Wednesday, December 19, 2007

City Council approves Columbia expansion

crain's new york business.com

City Council approves Columbia expansion
The council squeezed approval into the final week before the Christmas holiday, in an effort to dampen a bitter community battle from stretching into 2008.
December 19. 2007 3:28PMBy: Anne Michaud

The City Council on Wednesday approved Columbia University's controversial plan to rezone 17 acres in West Harlem for an arts, business and science campus, over increasing protest.

The council squeezed approval into the final week before the Christmas holiday, in an effort to dampen a bitter battle in a community of color stretching out into the New Year, as Crain’s reported in a Nov. 25 story.
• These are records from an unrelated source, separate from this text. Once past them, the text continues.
Measurements on TaSi2 (P6422) at ambient pressure find a volume of 14.47 Å³/atom (diffraction).
Q: What does r²SCAN give for C40 TaSi2 (P6222) (under 10 GPa pressure)?
A: The cell volume per atom is 13.8 Å^3/atom.

Task: estimate the optPBE-vdW result for TaWRu4Pt2 (I4/mmm).
Answer: elastic stiffness coefficient c33 427.8 GPa, elastic stiffness coefficient c44 221.7 GPa, VRH Poisson's ratio 0.250, longitudinal wave velocity of the polycrystalline aggregate 5.683 km s⁻¹, transverse acoustic velocity v_T in polycrystalline form 3.282 km s⁻¹ and elastic Debye temperature θ_D 440.1 K

Task: estimate the GGA-PBEsol result for Mg2AsP7 (P1) (remark: without LO-TO splitting).
Answer: ω_max(Γ) 470 cm^-1

Q: What does HSE give for Ba3Sc2O7 (I4/mmm)?
A: The formation enthalpy is -2.73 eV per atom.

Q: What does GGA-PBEsol give for alpha-CdSO4 (Pmn21) (under 2 GPa pressure)?
A: The Hill shear modulus is 29.24 GPa, the modulus of elasticity (Hill average) is 78.09 GPa, the VRH Poisson's ratio is 0.335, the longitudinal wave velocity of the polycrystalline aggregate is 4.937 km s⁻¹ and the transverse acoustic velocity v_T in polycrystalline form is 2.457 km s⁻¹.

Task: estimate the r2SCAN+D4+SOC result for Ba3Zn2Sb4 (C2/m).
Answer: formation enthalpy -0.92 eV per atom

Task: estimate the PET-OMat-S (machine-learned potential) result for TiSi5C6 (P3m1).
Answer: cell volume per atom 11.0 Å^3/atom

Task: estimate the EV93 result for BaSrNF (R3m).
Answer: effective mass of electrons 0.83 m₀

Measurements on Pt2Si (I4/mmm) find a volume of 15.49 Å³/atom (diffraction).
Task: estimate the GGA-PBEsol result for Pt2Si (Fm-3m).
Answer: cell volume per atom 15.2 Å^3/atom

Experimentally, Mg2Si (Fm-3m) has a volume of 21.34 Å³/atom (diffraction).
Q: What does PBEsol+D3(BJ) give for Mg2Si (Fm-3m)?
A: The cell volume per atom is 20.7 Å^3/atom.

Q: What does MS0 give for Cs5K3S2Se2 (Cm)?
A: The calculated E_g^dir is 2.588 eV.

Task: estimate the PET-OMat-S (machine-learned potential) result for Sc4Ag4AlIn3 (Imm2).
Answer: transverse acoustic velocity v_T in polycrystalline form 2.331 km s⁻¹ and elastic Debye temperature θ_D 282.1 K

Q: What does optB88-vdW give for Hf3Pt2Au (P4/mmm) (remark: doubtful: it includes the strain energy of another functional's geometry)?
A: The formation enthalpy is -0.86 eV per atom.

Task: estimate the SCAN+rVV10 result for PtZn3 (P4/mmm).
Answer: formation enthalpy -0.27 eV per atom

Task: estimate the r²SCAN result for NbWB2 (Pmc21).
Answer: formation enthalpy -0.62 eV per atom

Task: estimate the PET-MAD-S 1.6 (machine-learned potential) result for TaAg2Cu3 (P4mm) (under 16 GPa pressure) (remark: without LO-TO splitting).
Answer: ω_max(Γ) 267 cm^-1

Task: estimate the SevenNet-l3i5 (machine-learned potential) result for RbLi2Sb (Fm-3m) (remark: without LO-TO splitting).
Answer: ω_max(Γ) 178 cm^-1

Q: What does HSE give for Fr4Na4Te3Se (I4mm) (under uniaxial strain of +1% in the [110] direction)?
A: The cell volume per atom is 40.4 Å^3/atom.

Q: What does GGA-PBEsol give for NaTaN2 (R-3m) (under 5 GPa pressure) (remark: without LO-TO splitting)?
A: The ω_max(Γ) is 681 cm^-1.

In the lab, NiS (R3m) shows a = 9.616, c = 3.152 Å (millerite) and a density of 5.5 g/cm³ (millerite, given as specific gravity).
Q: What does GGA-PBEsol give for millerite (NiS) (R3m)?
A: The a-axis lattice constant is 9.414 Å, the c is 3.093 Å, the mass density is 5.713 g cm⁻³, the average nearest-neighbour interatomic distance is 2.212 Å and the d_min(Ni–any atom) is 2.212 Å.

Task: estimate the r²SCAN result for SrCa2Mg6Sb6 (P-31m).
Answer: κ_l,avg (300 K) 4.746 W m⁻¹ K⁻¹, κ_L perpendicular to c at 300 K 4.925 W m⁻¹ K⁻¹, lattice contribution to the c-axis thermal conductivity at 300 K 4.388 W m⁻¹ K⁻¹ and average lattice thermal conductivity of the isotopically pure crystal at 300 K 4.799 W m⁻¹ K⁻¹

Experimentally, MgS (Fm-3m) has a volume of 17.61 Å³/atom (diffraction).
Task: estimate the r²SCAN result for MgS (P42/mnm).
Answer: cell volume per atom 23.6 Å^3/atom

Task: estimate the r²SCAN result for K2Ag2TiS4 (C222).
Answer: a-axis lattice constant 5.943 Å, cell length b 12.99 Å, c 5.910 Å, mass density 3.422 g cm⁻³ and average nearest-neighbour interatomic distance 2.582 Å

Task: estimate the GGA-PBEsol result for CaZn2Sn (Fm-3m).
Answer: calculated bandgap energy 0.00 eV

Task: estimate the GGA-PBEsol result for Cr4NiGaS8 (F-43m).
Answer: magnetic moment 0.76 μB/atom

Task: estimate the HSE result for La4C4SO3 (Cm).
Answer: calculated bandgap energy 3.65 eV

Task: estimate the r²SCAN result for Nb4ZnGaC2 (P-6m2).
Answer: cell volume per atom 14.5 Å^3/atom

Q: What does r²SCAN give for Ba3Sc2ZrO9 (P-3m1)?
A: The density of electronic states g(E) within roughly 0.4 eV on either side of the Fermi level is 0.803 states/eV per atom.

Task: estimate the r2SCAN+D3(BJ) result for Na2BaSrSb2 (P-4m2).
Answer: cell volume per atom 38.4 Å^3/atom

Q: What does GFN1-xTB (tight binding) give for SnSi3 (P-6m2) (remark: without LO-TO splitting)?
A: The ω_max(Γ) is 496 cm^-1.

Q: What does LDA give for TiPt2S3Se3 (Cm) (remark: doubtful: it includes the strain energy of another functional's geometry)?
A: The formation enthalpy is -0.74 eV per atom.

Q: What does HSE give for LiY2AuO2Te2 (P-4m2)?
A: The calculated E_g^dir is 2.057 eV.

“After working with Columbia University, Community Board 9, community advocates and local elected officials, we’ve come up with a plan that will both preserve and improve areas of West Harlem,” Council Speaker Christine Quinn said in a statement.

Two more members of the West Harlem Local Development Corp. – a board chosen to represent the community in talks with Columbia – quit Wednesday in protest over the rushed process. The LDC has been negotiating a package of housing, jobs and education benefits to compensate the Manhattanville neighborhood for the loss of residences and businesses, including a tentative $150 million benefits agreement. Details of the agreement were not finalized before the Council’s vote on Wednesday.

Three LDC board members resigned last month in order to criticize the secret negotiations, which they say were designed to buy the community’s acquiescence. People who remain on the board have promised to keep the negotiations confidential.

Columbia’s plan marks the culmination of more than four years of work by the university, which has been buying up land and properties in the neighborhood of the campus-to-be and now owns more than 70% of the area. The university wants to spend $7 billion to build as many as 18 towers with classrooms, offices, student housing and laboratory space, which will give it the facilities to compete with other world-class institutions.

Despite community opposition, the university has completed the land-use approval process with most of its plan intact, making only a few concessions. At the request of Borough President Scott Stringer, Columbia agreed to endow a $20 million Manhattanville Neighborhood Preservation Fund, which, together with other measures, would preserve or create 1,139 housing units. The school will also provide $4 million to fund an anti-harassment legal assistance program to address indirect residential displacement.

Next, the university must submit a general project plan to the Empire State Development Corp., which has the final say over whether properties can be taken by eminent domain, against an owner's will. However, that may not be necessary. The three business owners who were refusing to sell to Columbia resumed talks with the university last Friday.